I spent my formative years living in a rural community, occasionally spending Christmas in my grandparents’ home. In my grandparents’ modest formal living room, gifts sat under the Christmas tree, spreading out and over much of the living room space. My grandmother worked hard to spoil her grandchildren at Christmas.
One Christmas at my grandparents’ home stands out because of my poor behavior. I had not slept to speak of as the time to “get up” grew closer. I had actually been out of bed off and on throughout the night, trying to discern what I was getting for Christmas that year. The excitement in the air was almost palpable.
As the sun managed to inch its way into the sky, I hit the living room in a blaze of glory because trying to see things in the dark when I was up through the night hadn’t gone well; I was concerned. As my parents wandered sleepily into the living room, I brazenly said, “Is this all?”
Needless to say, the remainder of the morning didn’t go much better. My disappointment was evident, and my behavior was hurtful. Others had not lived up to my expectations. All the “loot” I had anticipated didn’t materialize as I had dreamed it would.
Reflecting on Christmases past, I must confess to lingering disappointment. There was always something else I wanted, or there would be something under the tree that made no sense to me. Who wanted a “Toss Across” game? I know I didn’t!
Christmas and Maturing
I matured into young adulthood often feeling the same way.

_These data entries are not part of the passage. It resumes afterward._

crystal & symmetry & method & predicted bandgap [eV] \\
\hline
orthorhombic Ca$_3$Be$_3$Cd$_2$Se$_8$ (calcium beryllium cadmium selenide) & Cmc2$_1$ & ML-HSE06 & 3.11 \\
orthorhombic MnGe$_2$SbSe$_5$ & Cmc2$_1$ & ML-HSE06 & 0.00 \\
RbNbMoSe4 & C2 & ML-HSE06 & 1.44 \\
hexagonal BaCa(BO$_3$)F & P$\bar{6}$ & ML-GW (G₀W₀@r²SCAN) & 7.09 \\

Whether the gift count was high or low, I consistently searched for something else. I remained commercially minded, concerned only with what I was going to receive. I never thought about what I gave. Getting married and having children began to shift my thinking a bit.
As my children aged, I anxiously anticipated their delight as they tore open gifts and tossed wrapping paper. I also occasionally saw a younger version of myself when they opened a gift that made no sense to them. Their grandmother just knew they wanted those girlie coats for Christmas, but my kids missed the memo.
As a man living fully into his middle age, my perspectives on Christmas have changed. A number of years ago, I encountered the liturgical calendar, a planner of sorts, organizing the holy days, celebrations, and seasons in various denominational expressions. One such season is Advent.
As the days shorten through the fall months, the temperature begins to change, and Christmas suddenly appears on the horizon. According to the liturgical calendar, Christians anticipate the season of Christmas through the weeks of Advent. The word advent comes from the Latin adventus, meaning coming or visit. In other words, Christmas is coming!
My wife, Rebecca, and I consciously worked to cultivate gratitude in our children as they aged. We tried to help them understand the joy of giving to others. My daughters came to realize that the gifts they received spoke as much (or more) about the giver.
My daughters would squeal with delight as Christmas grew closer. You could almost hear them ask, “Is it here, yet, daddy? When is it coming?” My daughters are now grown women, living their own lives, and still anticipating Christmas, but without the intensity of their youth. They no longer squeal with delight but their joy is no less. As we’ve all matured, we’ve become more settled—balanced maybe.
Balance becomes more important to me as I age. I must be careful to balance the secular aspects of Christmas (shopping, traffic, and wrapping paper) with the spiritual elements of the Incarnation, grace, and mercy. If I err, I want the weight of the scale to tip toward the spiritual side. Prayerfully, perhaps I can approach the Christmas celebration with a renewed childlike wonder and amazement, not centered on the gifts but focused on the magnificent love God has for all of us.
It’s taken many years but I’ve managed to learn not to associate Christmas and disappointment. With God’s grace and divine sense of humor, I’ve grown to anticipate the joy of the season. I look forward to watching my wife’s face when she opens gifts, regardless of the giver. My children make me laugh at Christmas. When I pause to reflect, the season reminds me God’s love and mercy, grace sent through his son, Jesus.
What do you anticipate this Christmas? Are you looking forward to family gatherings, large quantities of food, and myriad presents, or will you swing your pendulum the other way, ignoring the secular aspects of Christmas, struggling to embrace the spiritual because that’s what “you’re supposed to do?”
Honestly, I don’t think God begrudges our enjoyment of Christmas using presents and food. On the other hand, I suspect God would rather we approach the season anticipating Jesus’ birth.